▶ **TASKS**:
1. Decide whether each of the following statements agrees with the Problem 13 text, answering yes or no and quoting the words of the text that settle it: (a) G is assumed to be an infinite group; (b) the first kind of character uses the normalized eigenvectors of the Burnside matrices; (c) the lectures used the name "characters" for two types of functions.
2. List every object that the Problem 13 text introduces with the word "let," and give what each one is.
3. According to the Problem 13 page, when was its latest revision made?

▶ **DOCUMENT PASSAGE**:
Difference between revisions of "Aufgaben:Problem 13"

Latest revision as of 11:11, 6 August 2015

Task

Let G be a finite group. In the lectures we encountered two types of functions on \(G\) which were both called characters:

1. Let \( C_1 = \{e\}, C_2,...,C_k\) be the conjugacy classes, and let \(v_1,..., v_k\) be the normalized eigenvectors of the Burnside matrices of \(G\), then for all \(s \in \{1,...,k\}\) we defined the maps

$$ \chi_s : G\ \rightarrow \ \mathbb{C}$$ $$ g \mapsto \sqrt{|G|}\sum_{j=1}^k \frac{v_{sj}}{\sqrt{|C_j|}}\delta_{C_j}(g).$$

2. For any representation \(\rho\) we defined the map \(ch(\rho):x \mapsto Tr(\rho(x))\).

▶ **INFORMATION SUPPLIED**:
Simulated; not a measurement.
{"formula": "YPt", "space_group": "Pnma", "property": "relaxed structure and ground state", "method": {"name": "r²SCAN+rVV10", "program": "dft", "spin_orbit_shift_from": {"band gap": "r²SCAN+rVV10+SOC", "formation energy": "r²SCAN+rVV10+SOC"}, "in_general": "The crystal is relaxed with density functional theory in a plane-wave PAW code, using r²SCAN+rVV10, with spin. That is r²SCAN, a meta-GGA functional, with the nonlocal rVV10 term for dispersion forces. DFT starts from a learned potential's guess (PET-MAD or PET-OMat) where that lies near the starting structure, and from the starting structure too where the guess goes far. A few collinear magnetic orders are tried wherever a moment survives, and the relaxation keeps the starting symmetry unless such an order lowers it. All this is at 0 K, for perfectly ordered crystals, without zero-point energy, spin–orbit coupling or a Hubbard U."}, "structure": {"cell": {"a": 7.029, "b": 4.481, "c": 5.532}, "sites": [["Y", "4c", 0.1823, 0.25, 0.1411], ["Pt", "4c", 0.0431, 0.25, 0.6539]], "relaxed_in": "r²SCAN+rVV10", "starting_structure": "a calculated one from the Materials Project", "before_relaxation": {"space_group": "Pnma", "cell": {"a": 7.046, "b": 4.514, "c": 5.552}, "sites": [["Y", "4c", 0.182, 0.25, 0.1396], ["Pt", "4c", 0.0428, 0.25, 0.6529]]}}, "values": {"volume_Å3_per_atom": 21.78, "density_g_per_cm3": 10.83, "formation_energy_eV_per_atom": -1.322, "cohesive_energy_eV_per_atom": 6.55, "band_gap_eV": 0.0, "formation_energy_with_spin_orbit_eV_per_atom": -1.288, "band_gap_with_spin_orbit_eV": 0.0, "magnetic_order": "none"}, "notes_on_the_results": {"notes": ["Relaxed YPt: space group Pnma, 8 atoms in the primitive cell, 21.78 Å³ per atom, 10.83 g/cm³", "Neighbours: Y has 7 Pt at 2.87 to 3.02 Å and 8 Y (4 at 3.68, 2 at 3.72 and 2 at 3.75 Å). Pt has 7 Y at 2.87 to 3.02 Å and 2 Pt at 2.88 Å.", "Formation energy: −1.322 eV per atom, from hcp Y (space group P6_3/mmc, ferromagnetic in r²SCAN+rVV10, unlike the real metal; the moments lower it by about 40 meV per atom) and fcc Pt (space group Fm-3m).", "Cohesive energy: 6.55 eV per atom, from free atoms. The elements' own are Y 4.34, Pt 6.12. The calculated values leave out spin–orbit coupling, which lowers the cohesive energy of this crystal by 0.32 eV per atom, to 6.23. That estimate combines the change in its formation energy with those in the elements' own cohesive energies.", "Magnetism: no moments. No lower state came from starting with parallel or opposed spins.", "Band gap (r²SCAN+rVV10): none, so it is a metal. The density of states at the Fermi level, averaged over about 0.1 eV, is 0.56 per eV per atom.", "In r²SCAN+rVV10 it is a metal with spin–orbit coupling and without it. The coupling raises the density of states at the Fermi level by 0.02 per eV per atom, to 0.58.", "In r²SCAN+rVV10 the coupling raises the formation energy by 0.034 eV per atom, to −1.288."]}, "run_times": {"this_calculation": ["r²SCAN+rVV10 single point, 9 runs (8 atoms): from 5 s (180 k-points, light settings) to 23 s (180 k-points, spin-polarised, light settings) on 4 vCPUs, summing to 1.8 min.", "r²SCAN+rVV10 single point, 3 runs (spin-polarised, light settings): from 8 s to 15 s (both of those: 16 atoms, 96 k-points) on 16 vCPUs, summing to 34 s.", "r²SCAN+rVV10 relaxation (8 atoms, 224 k-points, 6 steps): 47 s on 4 vCPUs (Intel Xeon Platinum 8259CL).", "r²SCAN+rVV10 single point with band energies (8 atoms, 240 k-points, bands at 240 k-points): 17 s on 4 vCPUs (Intel Xeon 6975P-C).", "r²SCAN+rVV10 single point with density of states (8 atoms, 96 k-points, 768-point k-mesh for the density of states): 12 s on 4 vCPUs (AMD EPYC 9R45).", "r²SCAN+rVV10+SOC single point with density of states (8 atoms, 96 k-points, 768-point k-mesh for the density of states): 55 s on 4 vCPUs (Intel Xeon 6975P-C).", "Together these used 25 vCPU-minutes."]}}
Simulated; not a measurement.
{"formula": "Y2Pd2Pb", "space_group": "P4/mbm", "property": "electric field gradients and quadrupole couplings", "method": {"name": "r²SCAN", "program": "our DFT code", "known_error": "In our tests on 74 crystals, 83 quadrupole couplings of various elements lay typically 10% from the measured ones, and within 25% four times in five, though small ones can be far off."}, "notes": ["The gradients are for atoms at rest. Vzz is the tensor's principal value of largest size. A coupling is the size of eQVzz/h, for the isotope's tabulated quadrupole moment Q (Stone, IAEA, INDC(NDS)-0833, 2021).", "Spin–orbit coupling is left out, which can move the gradients at and beside Pb. In our tests it moved some heavy elements' by next to nothing, and Bi's in Bi₂Se₃ by over half.", "The gradient at Pd is what is left of large parts that cancel. In our repeats of gradients over 0.3 × 10²¹ V/m² that passed our other checks, our DFT code's and VASP's sizes differed by over a quarter at 3 of 36 sites of Pd and 12 of 55 of Pt.", "We haven't compared a gradient at Pb with measurement, so the known error doesn't cover it."], "caution": "Some of these results are doubtful; see the notes after them.", "values": {"sites": {"Y": {"Vzz_1e21_V_per_m2": 5.8, "asymmetry": 0.53}, "Pd": {"Vzz_1e21_V_per_m2": 11.5, "asymmetry": 0.25, "Vzz_axis": "along c", "isotope": "105Pd", "quadrupole_coupling_size_MHz": 183, "highest_NQR_line_MHz": 54.3}, "Pb": {"Vzz_1e21_V_per_m2": 20.1, "asymmetry": 0.0}}}, "structure": {"cell": {"a": 7.81, "c": 3.678}, "sites": [["Y", "4g", 0.1741, 0.6741, 0], ["Pd", "4h", 0.3752, 0.8752, 0.5], ["Pb", "2b", 0, 0, 0.5]], "relaxed_in": "r²SCAN", "starting_structure": "a measured one from the Crystallography Open Database"}, "ground_state": {"method": "r²SCAN", "program": "our DFT code", "energy_above_hull_meV_per_atom": 0, "magnetic_order": "none"}, "notes_on_the_results": {"notes": ["By Löwdin's projections, Pd's d orbitals hold 9.35 electrons, and dxy + dx²−y² − (dxz + dyz)/2 − dz² is +0.02, with z along the axis of Vzz. These counts move charge from anions to cations, so they compare only between sites with like neighbours, and to about 0.03 electron. A positive imbalance makes Vzz more positive, but uneven p orbitals, which aren't counted, often outweigh it.", "At Y and Pb, a coarser mesh of k-points may change the gradient by up to a quarter, or by 0.04 × 10²¹ V/m² where it is small."]}, "run_times": {"this_property": ["Our DFT code, r²SCAN single point with electric field gradients (10 atoms, 1,782 k-points): 16 s on 16 vCPUs (AMD EPYC).", "Our DFT code, r²SCAN single point with electric field gradients (10 atoms, 768 k-points): 33 s on 4 vCPUs (AMD EPYC).", "Our DFT code, r²SCAN single point (10 atoms, 400 k-points): 27 s on 4 vCPUs (AMD EPYC).", "Together these used 8.3 vCPU-minutes."]}}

▶ **ANSWERS TO THIS EXERCISE**:
1.
(a) No: "Let G be a finite group."
(b) Yes: "the normalized eigenvectors of the Burnside matrices"
(c) Yes: "which were both called characters"

2.
- G, a finite group
- C_1 = {e}, C_2, ..., C_k, the conjugacy classes
- v_1, ..., v_k, the normalized eigenvectors of the Burnside matrices of G

3. At 11:11 on 6 August 2015.